----- Excerpted text

Reading while dead

Reading while dead

Tuesday 10 June 2014

Pugin, catholic hypocrisy and other minor irritations

On Saturday we went to a book launch: it's a new book about Pugin - a catalogue of his buildings.   I go to these things not because I like Pugin (he had some good qualities of course) but in the hope that I will come to like or understand him better, and because various chums organise these events and are present.

The talk was being given by a guy called Gerrard Hyland; I realised as the talk progressed that he was a Catholic - no problem there - but I began to discern little "ideological" points here and there.    Due to my frequently lamented intellectual laziness I have not investigated why Pugin was obsessed with what he called the True Principles of Christian Architecture - basically he believed the Gothic arch was a true, Christian invention - not based on pagan antecedents (i.e. Greek or Roman architecture).  Er, well, perhaps I am wrong, perhaps I have misunderstood - but surely the pointed arch was brought to Europe from the Crusaders - who were unwillingly impressed by Islamic architecture - and of course it could also be seen in Sicily -  which was under Norman rule from the 11th to 13thC - if we consider Frederick II Stupor Mundi as a Norman - which we should.  So I feel that Pugin's claim that the pointed arch represented an indigenous Christian development is either ignorant or disingenuous.

The second point is that Pugin railed against the deceit of Neo-classical architecture against the robust hearty good nature of the flying buttress...this is because Baroque employed the buttress but concealed it - ars est celare artem - how wicked and immoral!    What Pugin conveniently ignores, many of those sturdy, good-hearted pillars in Gothic churches were basically small pieces of stone fitted around a rubble centre - not solid stone, blazing with integrity!

There were a few slides of P's various early churches - some of which resembled no Gothic church ever built - and owed a good deal more to the Gothick style he so despised.

The point about Pugin is that he was, like many Victorians, a terrible solipsist - who had a theory, and ignored all uncomfortable evidence to push it forward.  He published early, with an astonishing lack of self-criticism.  I was interested to discover that he had worked as a theatrical set designer for a couple of years.  Mark Negin (a retired theatrical designer) said afterwards that some of his work was "pure set design", and I was considering while we heard the talk, how very nightmarish some of Pugin's work was - the houses of Parliament for example: it's that combination of size and rather OTT decor - which owes little to its roots.  The Palacio Real in Madrid has a similarly nightmarish quality.

----------

> **Prompt**:
According to the blog post about Pugin, who gave the talk at the book launch?

----- Given data

Se -8.925 -2.554 1.621
Se -15.541 1.303 1.594
Se -11.146 1.262 1.625
Sr -11.093 -1.301 3.374

One interstitial Ca atom (Ca13Se12Sr12Te12, charge +2), relaxed in r2SCAN+rVV10:
49
Lattice="-8.8847 2.5648 -7.2869 -2.2212 -8.9768 -7.2869 -11.1059 1.2824 7.2869" pbc="T T T"
Sr -11.051 -3.849 -11.185
Te -6.662 -6.354 -9.156
Te -8.835 -2.586 -9.155
Te -11.088 -6.398 -9.121
Te -13.314 -2.669 -9.128
Ca -17.789 -5.164 -7.31
Ca -13.33 -5.203 -7.257
Ca -8.903 -5.136 -7.286
Ca -22.148 -5.09 -7.234
Ca -15.909 -1.488 -7.177
Ca -10.751 -1.475 -7.136
Se -15.561 -3.885 -5.655
Se -6.69 -3.859 -5.695
Se -19.96 -3.825 -5.671
Se -8.922 -7.66 -5.634
Se -4.413 -7.636 -5.623
Se -11.098 -3.892 -5.632
Se -8.822 0.002 -5.622
Se -13.318 0.005 -5.535
Sr -4.442 -2.561 -4.194
Sr -15.561 -6.395 -3.9
Sr -11.167 -6.445 -3.869
Sr -6.697 -6.391 -3.86
Sr -17.754 -2.551 -3.873
Sr -8.885 -2.599 -3.859
Sr -6.641 1.336 -3.899
Sr -13.326 -2.606 -3.84
Sr -15.586 1.31 -3.842
Sr -11.058 1.314 -3.842
Te -8.962 -5.172 -1.875
Te -11.088 -1.283 -1.86
Te -13.323 2.586 -1.861
Te -13.352 -5.153 -1.836
Te -15.536 -1.269 -1.849
Te -6.748 -1.215 -1.84
Te -2.131 -1.225 -1.834
Te -17.804 2.559 -1.837
Ca -4.44 -2.562 -0.905
Ca -13.302 0.018 -0.061
Ca -15.526 -3.831 -0.035
Ca -11.148 -3.842 -0.024
Ca -17.747 0.016 -0.033
Ca -8.952 0.039 0.03
Ca -4.435 0.41 0.146
Se -13.307 -2.566 1.59
Se -8.927 -2.552 1.632
Se -15.542 1.306 1.59
Se -11.141 1.265 1.631
Sr -11.102 -1.297 3.388

Se in place of one Sr atom (Ca12Se13Sr11Te12, charge +2), relaxed in r2SCAN+rVV10:
48
Lattice="-8.8847 2.5648 -7.2869 -2.2212 -8.9768 -7.2869 -11.1059 1.2824 7.2869" pbc="T T T"
Sr -11.095 -3.843 -11.136
Te -11.081 -6.402 -9.118
Te -6.6 -6.408 -9.118
Te -13.395 -2.591 -9.105
Te -8.85 -2.514 -9.113
Ca -11.105 -1.285 -7.302
Ca -17.715 -5.162 -7.217
Ca -13.281 -5.159 -7.233
Ca -8.916 -5.152 -7.233
Ca -4.557 -5.064 -7.192
Ca -6.66 -1.421 -7.19
Ca -15.436 -1.22 -7.185
Ca -8.939 2.532 -7.219
Se -4.406 -7.666 -5.702
Se -19.996 -3.853 -5.715
Se -15.56 -3.817 -5.684
Se -13.274 0.03 -5.658
Se -8.839 0.012 -5.704
Se -8.889 -7.692 -5.633
Se -11.101 -3.854 -5.638
Se -6.69 -3.868 -5.603
Sr -15.584 -6.458 -3.949
Sr -6.645 -6.481 -3.918
Sr -17.779 -2.573 -3.878
Sr -13.283 -2.524 -3.93
Sr -8.932 -2.521 -3.919
Sr -15.49 1.293 -3.927
Sr -11.075 1.297 -3.854
Sr -4.45 -2.574 -3.831
Sr -6.651 1.284 -3.85
Se -11.119 -6.424 -3.393
Te -13.11 -5.272 -2.044
Te -9.121 -5.272 -2.039
Te -17.786 2.817 -2.044
Te -2.198 -1.272 -1.855
Te -15.549 -1.287 -1.844
Te -11.102 -1.285 -1.821
Te -6.715 -1.334 -1.82
Te -13.325 2.565 -1.82
Ca -13.316 0.003 -0.01
Ca -4.444 0.002 -0.017
Ca -11.102 -3.791 0.068
Ca -8.885 0.047 0.052
Se -13.367 -2.604 1.578
Se -8.862 -2.596 1.603
Se -15.598 1.261 1.58
Se -11.087 1.289 1.678
Sr -11.162 -1.296 3.337

Se in place of one Sr atom (Ca12Se13Sr11Te12, charge -2), relaxed in r2SCAN+rVV10:
48
Lattice="-8.8847 2.5648 -7.2869 -2.2212 -8.9768 -7.2869 -11.1059 1.2824 7.2869" pbc="T T T"
Sr -11.117 -3.872 -11.128
Te -6.548 -6.485 -9.219
Te -11.08 -6.465 -9.123
Te -13.333 -2.602 -9.102
Te -8.88 -2.579 -9.137
Ca -8.693 -5.323 -7.362
Ca -11.129 -1.109 -7.368
Ca -17.782 -5.151 -7.277
Ca -15.56 -1.309 -7.276
Ca -8.862 2.536 -7.252
Ca -4.432 -5.158 -7.244
Ca -6.712 -1.26 -7.245
Ca -13.182 -5.188 -7.067
Se -10.726 -3.693 -6.269
Se -8.77 -7.771 -5.737
Se -4.451 -7.729 -5.62
Se -19.993 -3.876 -5.603
Se -6.646 -3.899 -5.641
Se -15.56 -3.831 -5.637
Se -13.331 -0.001 -5.638
Se -8.917 -0.024 -5.611
Se -11.733 -4.812 -4.319
Sr -15.338 -6.399 -3.938
Sr -9.051 -2.783 -3.873
Sr -17.776 -2.577 -3.876
Sr -4.453 -2.598 -3.864
Sr -6.651 1.224 -3.867
Sr -6.743 -6.449 -3.824
Sr -13.427 -2.504 -3.773
Sr -11.114 1.263 -3.831
Sr -15.583 1.382 -3.822
Te -6.709 -1.342 -1.871
Te -2.216 -1.23 -1.889
Te -15.626 -1.271 -1.785
Te -11.103 -1.303 -1.82
Te -17.785 2.575 -1.782
Te -13.288 2.552 -1.774
Te -13.335 -5.166 -1.699
Te -8.858 -5.18 -1.734
Ca -11.081 -3.886 0.01
Ca -13.352 -0.048 0.016
Ca -4.452 -0.035 -0.009
Ca -8.871 0.008 0.072
Se -11.196 1.102 1.521
Se -13.324 -2.607 1.667
Se -8.86 -2.568 1.667
Se -15.535 1.256 1.667
Sr -11.052 -1.246 3.422

Se in place of one Sr atom (Ca12Se13Sr11Te12, charge -4), relaxed in r2SCAN+rVV10:
48
Lattice="-8.8847 2.5648 -7.2869 -2.2212 -8.9768 -7.2869 -11.1059 1.2824 7.2869" pbc="T T T"
Sr -11.105 -3.846 -11.121
Te -11.112 -6.415 -9.173
Te -6.692 -6.396 -9.118
Te -13.315 -2.586 -9.097
Te -8.884 -2.601 -9.119
Ca -11.094 -1.108 -7.37
Ca -4.459 -5.191 -7.272
Ca -17.77 -5.132 -7.307
Ca -15.532 -1.276 -7.27
Ca -6.724 -1.27 -7.273
Ca -13.053 -5.31 -6.897
Ca -9.177 -5.308 -6.861
Se -8.343 -7.957 -5.739
Se -11.065 -3.264 -5.74
Se -4.36 -7.722 -5.632
Se -6.681 -3.859 -5.618
Se -19.969 -3.836 -5.635
Se -15.52 -3.841 -5.623
Se -13.331 -0.006 -5.637
Se -8.869 0.077 -5.632
Se -11.138 -6.448 -5.157
Sr -15.5 -6.38 -3.881
Sr -17.785 -2.575 -3.886
Sr -4.46 -2.578 -3.851
Sr -6.695 -6.436 -3.809
Sr -13.246 -2.608 -3.844
Sr -8.921 -2.587 -3.813
Sr -11.127 1.269 -3.85
Sr -6.664 1.28 -3.835
Sr -15.542 1.373 -3.843
Te -15.635 -1.334 -1.883
Te -2.142 -1.243 -1.918
Te -13.328 -5.122 -1.787
Te -8.868 -5.122 -1.758
Te -6.675 -1.264 -1.81
Te -11.083 -1.247 -1.768
Te -17.757 2.556 -1.785
Te -13.28 2.561 -1.763
Ca -13.529 -0.118 -0.082
Ca -4.277 -0.083 -0.085
Ca -13.256 -7.657 -0.009
Ca -11.108 -3.851 -0.022
Ca -8.894 0.312 0.375
Se -11.666 0.961 1.545
Se -13.383 -2.639 1.654
Se -8.861 -2.546 1.662
Se -15.643 1.267 1.654
Sr -11.048 -1.254 3.405

Se in place of one Sr atom (Ca12Se13Sr11Te12, charge -1, atomic moments summing to 0.6 μB), loosely relaxed in r2SCAN+rVV10:
48
Lattice="-8.8847 2.5648 -7.2869 -2.2212 -8.9768 -7.2869 -11.1059 1.2824 7.2869" pbc="T T T"
Sr -11.103 -3.861 -11.14
Te -6.575 -6.431 -9.174
Te -11.087 -6.429 -9.112
Te -13.32 -2.596 -9.108
Te -8.883 -2.587 -9.1
Ca -8.797 -5.24 -7.29
Ca -17.79 -5.124 -7.312
Ca -11.118 -1.186 -7.336
Ca -13.299 -5.187 -7.173
Ca -4.48 -5.093 -7.245
Ca -8.819 2.451 -7.222
Se -10.94 -3.743 -5.877
Se -8.772 -7.742 -5.737
Se -4.4 -7.697 -5.672
Se -6.639 -3.857 -5.653
Se -15.579 -3.824 -5.671
Se -13.316 0.008 -5.656
Se -19.979 -3.862 -5.615
Se -8.884 -0.043 -5.612
Se -12.086 -5.295 -4.093
Sr -15.402 -6.396 -3.957
Sr -6.729 -6.428 -3.852
Sr -17.768 -2.563 -3.876
Sr -4.415 -2.581 -3.864
Sr -13.356 -2.544 -3.901
Sr -11.096 1.275 -3.852
Sr -6.629 1.258 -3.858
Sr -15.572 1.38 -3.861
Sr -8.875 -2.651 -3.83
Te -15.559 -1.289 -1.857
Te -11.1 -1.325 -1.857
Te -2.188 -1.24 -1.868
Te -8.884 -5.151 -1.805
Te -6.648 -1.298 -1.848
Te -17.767 2.575 -1.81
Te -13.299 2.556 -1.817
Te -13.292 -5.195 -1.679
Ca -11.007 -3.852 0.039
Ca -6.679 -3.865 -0.015
Ca -13.354 -0.053 -0.025
Ca -17.763 0.025 0
Ca -4.422 -0.001 -0.003
Ca -8.847 0.023 0.056
Se -11.195 1.114 1.496
Se -13.308 -2.61 1.626
Se -15.522 1.268 1.645
Se -8.852 -2.556 1.654
Sr -11.043 -1.25 3.426

Se in place of one Sr atom (Ca12Se13Sr11Te12, charge -3, atomic moments summing to 0.6 μB), relaxed in r2SCAN+rVV10:
48
Lattice="-8.8847 2.5648 -7.2869 -2.2212 -8.9768 -7.2869 -11.1059 1.2824 7.2869" pbc="T T T"
Sr -11.088 -3.831 -11.134
Te -11.102 -6.408 -9.179
Te -6.699 -6.382 -9.1
Te -13.297 -2.584 -9.078
Te -8.876 -2.605 -9.102
Ca -4.446 -5.167 -7.268
Ca -17.761 -5.123 -7.302
Ca -15.54 -1.282 -7.27
Ca -6.699 -1.271 -7.265
Ca -11.074 -1.167 -7.311
Ca -9.108 -5.263 -7.004
Ca -13.134 -5.249 -7.025
Se -8.456 -7.83 -5.715
Se -11.024 -3.431 -5.713
Se -4.372 -7.704 -5.619
Se -19.963 -3.834 -5.635
Se -15.51 -3.845 -5.62
Se -6.66 -3.847 -5.616
Se -13.329 -0.001 -5.627
Se -8.862 0.058 -5.617
Se -11.446 -6.676 -5.166
Sr -17.779 -2.569 -3.885
Sr -11.118 1.276 -3.855
Sr -15.51 -6.371 -3.831
Sr -6.668 -6.414 -3.805
Sr -13.237 -2.616 -3.843
Sr -8.893 -2.578 -3.81
Sr -4.435 -2.566 -3.84
Sr -6.645 1.286 -3.847
Sr -15.549 1.395 -3.844
Te -15.613 -1.319 -1.89
Te -2.163 -1.256 -1.863
Te -13.321 -5.117 -1.778
Te -8.873 -5.128 -1.786
Te -6.66 -1.256 -1.8
Te -11.079 -1.247 -1.778
Te -17.748 2.562 -1.766
Te -13.276 2.569 -1.776
Ca -13.508 -0.103 -0.084
Ca -13.262 -7.659 -0.001
Ca -11.096 -3.852 -0.018
Ca -4.316 -0.036 -0.029
Ca -8.878 0.195 0.229
Se -11.635 1.001 1.567
Se -13.356 -2.605 1.658
Se -8.862 -2.536 1.662
Se -15.605 1.272 1.661
Sr -11.038 -1.246 3.444

Se in place of one Ca atom (Ca11Se13Sr12Te12, charge +2), loosely relaxed in r2SCAN+rVV10:
48
Lattice="-8.8847 2.5648 -7.2869 -2.2212 -8.9768 -7.2869 -11.1059 1.2824 7.2869" pbc="T T T"
Sr -11.112 -3.872 -11.179
Te -11.134 -6.422 -9.117
Te -6.673 -6.413 -9.129
Te -8.895 -2.56 -9.126
Te -13.293 -2.518 -9.125
Ca -13.34 -5.13 -7.292
Ca -8.913 -5.14 -7.29
Ca -17.734 -5.083 -7.213
Ca -4.529 -5.118 -7.224
Ca -11.082 -1.344 -7.218
Ca -6.712 -1.344 -7.217
Se -4.442 -7.705 -5.701
Se -20.019 -3.852 -5.712
Se -13.335 0.009 -5.666
Se -8.903 -0.012 -5.678
Se -8.913 -7.704 -5.622
Se -11.14 -3.861 -5.62
Se -6.696 -3.863 -5.632
Se -15.53 -3.836 -5.627
Sr -15.6 -6.398 -3.92
Sr -11.082 -6.396 -3.915
Sr -17.781 -2.564 -3.855
Sr -4.49 -2.584 -3.924
Sr -13.343 -2.501 -3.921
Sr -15.515 1.258 -3.909
Sr -11.101 1.284 -3.887
Sr -6.702 1.296 -3.899
Sr -6.678 -6.41 -3.834
Sr -8.898 -2.571 -3.836
Te -8.908 -5.14 -1.816
Te -15.564 -1.28 -1.83
Te -11.152 -1.339 -1.828
Te -6.617 -1.267 -1.84
Te -13.391 2.561 -1.829
Te -13.329 -5.329 -1.627
Te -2.043 -1.169 -1.629
Te -17.961 2.677 -1.629
Ca -6.662 -3.839 -0.017
Ca -13.339 -0.002 0.017
Ca -8.901 -0.003 -0.005
Ca -11.046 -3.828 0.081
Ca -4.496 0.058 0.06
Se -13.351 -2.555 1.641
Se -15.558 1.268 1.639
Se -8.87 -2.542 1.662
Se -11.117 1.285 1.667
Sr -11.124 -1.319 3.37
Se -11.112 1.314 7.004

Se in place of one Ca atom (Ca11Se13Sr12Te12, charge -2), relaxed in r2SCAN+rVV10:
48
Lattice="-8.8847 2.5648 -7.2869 -2.2212 -8.9768 -7.2869 -11.1059 1.2824 7.2869" pbc="T T T"
Se -10.176 -6.502 -13.29
Sr -11.115 -4.023 -11.393
Te -6.7 -6.391 -9.161
Te -13.326 -2.629 -9.184
Te -8.939 -2.622 -9.19
Te -11.126 -6.422 -9.114
Ca -11.132 -1.289 -7.362
Ca -17.925 -5.179 -7.309
Ca -4.459 -5.164 -7.307
Ca -13.356 -5.144 -7.299
Ca -8.919 -5.128 -7.297
Ca -15.555 -1.357 -7.296
Ca -6.748 -1.226 -7.321
Se -8.936 -7.684 -5.702
Se -4.72 -7.563 -5.654
Se -15.554 -3.869 -5.666
Se -11.142 -3.879 -5.688
Se -6.702 -3.824 -5.696
Se -19.681 -3.387 -5.723
Se -13.333 -0.017 -5.705
Se -8.983 -0.251 -5.648
Sr -11.026 1.393 -4.07
Sr -6.755 -6.382 -3.871
Sr -13.324 -2.568 -3.89
Sr -8.928 -2.633 -3.874
Sr -4.442 -2.598 -3.891
Sr -15.519 1.294 -3.928
Sr -15.54 -6.434 -3.827
Sr -11.17 -6.439 -3.85
Sr -17.65 -2.486 -3.787
Sr -6.665 1.155 -3.791
Te -17.751 2.5 -1.978
Te -13.344 -5.104 -1.857
Te -2.25 -1.3 -1.869
Te -11.117 -1.147 -1.923
Te -13.332 2.574 -1.858
Te -8.93 -5.135 -1.846
Te -6.697 -1.371 -1.807
Te -15.514 -1.242 -1.804
Ca -11.168 -3.674 -0.145
Ca -13.339 0.043 0.004
Ca -8.901 0.004 0.006
Ca -4.418 0.003 -0.034
Se -13.356 -2.551 1.579
Se -8.883 -2.559 1.588
Se -15.561 1.277 1.625
Se -11.14 1.269 1.612
Sr -11.143 -1.298 3.427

----------

> **Exercise answer**:
Gerrard Hyland